(TEXT SECTION)

On Wed, Jul 24, 2019 at 12:28:50PM +0530, Anshuman Khandual wrote:
> On 07/23/2019 04:26 PM, Mark Rutland wrote:
> > On Mon, Jul 15, 2019 at 11:47:47AM +0530, Anshuman Khandual wrote:
> >> This series enables memory hot remove on arm64 after fixing a memblock
> >> removal ordering problem in generic try_remove_memory() and a possible
> >> arm64 platform specific kernel page table race condition. This series
> >> is based on linux-next (next-20190712).
> >>
> >> Concurrent vmalloc() and hot-remove conflict:
> >>
> >> As pointed out earlier on the v5 thread [2] there can be potential conflict
> >> between concurrent vmalloc() and memory hot-remove operation. This can be
> >> solved or at least avoided with some possible methods. The problem here is
> >> caused by inadequate locking in vmalloc() which protects installation of a
> >> page table page but not the walk or the leaf entry modification.
> >>
> >> Option 1: Making locking in vmalloc() adequate
> >>
> >> Current locking scheme protects installation of page table pages but not the
> >> page table walk or leaf entry creation which can conflict with hot-remove.
> >> This scheme is sufficient for now as vmalloc() works on mutually exclusive
> >> ranges which can proceed concurrently only if their shared page table pages
> >> can be created while inside the lock. It achieves performance improvement
> >> which will be compromised if entire vmalloc() operation (even if with some
> >> optimization) has to be completed under a lock.
> >>
> >> Option 2: Making sure hot-remove does not happen during vmalloc()

(End TEXT SECTION)

◆ **WHAT YOU NEED TO DO**: List all the timestamps, with date and time, from the lines ending in "wrote:" in the memory hot-remove thread above.

(SUPPLIED ENTRIES)

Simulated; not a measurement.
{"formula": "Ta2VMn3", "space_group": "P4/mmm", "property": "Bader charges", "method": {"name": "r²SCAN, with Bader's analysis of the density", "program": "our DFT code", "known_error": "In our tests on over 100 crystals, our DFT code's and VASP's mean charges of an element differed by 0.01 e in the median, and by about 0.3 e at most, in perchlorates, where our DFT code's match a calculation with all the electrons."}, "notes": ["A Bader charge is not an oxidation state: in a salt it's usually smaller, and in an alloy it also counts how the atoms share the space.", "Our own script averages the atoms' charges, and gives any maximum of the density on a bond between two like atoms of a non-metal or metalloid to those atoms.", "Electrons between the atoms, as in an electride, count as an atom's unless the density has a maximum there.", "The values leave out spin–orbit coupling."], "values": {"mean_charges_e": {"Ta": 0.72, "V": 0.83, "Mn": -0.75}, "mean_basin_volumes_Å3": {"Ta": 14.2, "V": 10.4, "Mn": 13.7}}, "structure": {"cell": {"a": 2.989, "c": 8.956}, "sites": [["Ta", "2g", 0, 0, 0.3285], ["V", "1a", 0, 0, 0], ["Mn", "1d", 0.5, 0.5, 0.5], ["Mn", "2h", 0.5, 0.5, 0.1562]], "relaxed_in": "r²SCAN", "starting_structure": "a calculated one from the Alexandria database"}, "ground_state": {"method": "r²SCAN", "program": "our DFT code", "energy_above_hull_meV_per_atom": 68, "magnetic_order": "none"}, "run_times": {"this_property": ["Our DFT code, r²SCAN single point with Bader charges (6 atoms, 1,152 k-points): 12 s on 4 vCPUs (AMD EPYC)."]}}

(End SUPPLIED ENTRIES)
(SUPPLIED ENTRIES)

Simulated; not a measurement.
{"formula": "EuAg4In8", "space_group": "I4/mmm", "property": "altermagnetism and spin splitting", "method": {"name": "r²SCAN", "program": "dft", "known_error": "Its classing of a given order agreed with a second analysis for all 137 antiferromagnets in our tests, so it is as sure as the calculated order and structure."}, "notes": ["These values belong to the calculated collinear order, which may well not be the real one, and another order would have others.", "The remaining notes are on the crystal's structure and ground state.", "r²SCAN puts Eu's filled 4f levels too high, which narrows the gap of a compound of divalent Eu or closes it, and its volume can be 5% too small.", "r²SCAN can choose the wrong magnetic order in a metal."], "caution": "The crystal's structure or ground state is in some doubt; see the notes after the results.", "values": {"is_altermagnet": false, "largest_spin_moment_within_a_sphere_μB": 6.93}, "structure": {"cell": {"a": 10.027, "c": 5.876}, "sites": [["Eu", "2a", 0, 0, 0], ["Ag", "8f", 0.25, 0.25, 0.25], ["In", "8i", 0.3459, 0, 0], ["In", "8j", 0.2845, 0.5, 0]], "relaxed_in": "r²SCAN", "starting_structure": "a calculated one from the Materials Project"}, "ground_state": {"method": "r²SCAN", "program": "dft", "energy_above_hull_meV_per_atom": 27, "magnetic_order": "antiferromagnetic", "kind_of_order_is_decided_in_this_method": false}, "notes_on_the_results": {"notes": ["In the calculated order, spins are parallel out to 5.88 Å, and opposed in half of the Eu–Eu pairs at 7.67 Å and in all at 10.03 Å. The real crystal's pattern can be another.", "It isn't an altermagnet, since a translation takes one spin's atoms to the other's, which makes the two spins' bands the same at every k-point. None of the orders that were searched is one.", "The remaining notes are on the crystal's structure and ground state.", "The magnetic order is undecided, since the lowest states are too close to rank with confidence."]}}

(End SUPPLIED ENTRIES)

◆ **EXERCISE RESULT**:
- Wed, Jul 24, 2019 at 12:28:50PM +0530
- 07/23/2019 04:26 PM
- Mon, Jul 15, 2019 at 11:47:47AM +0530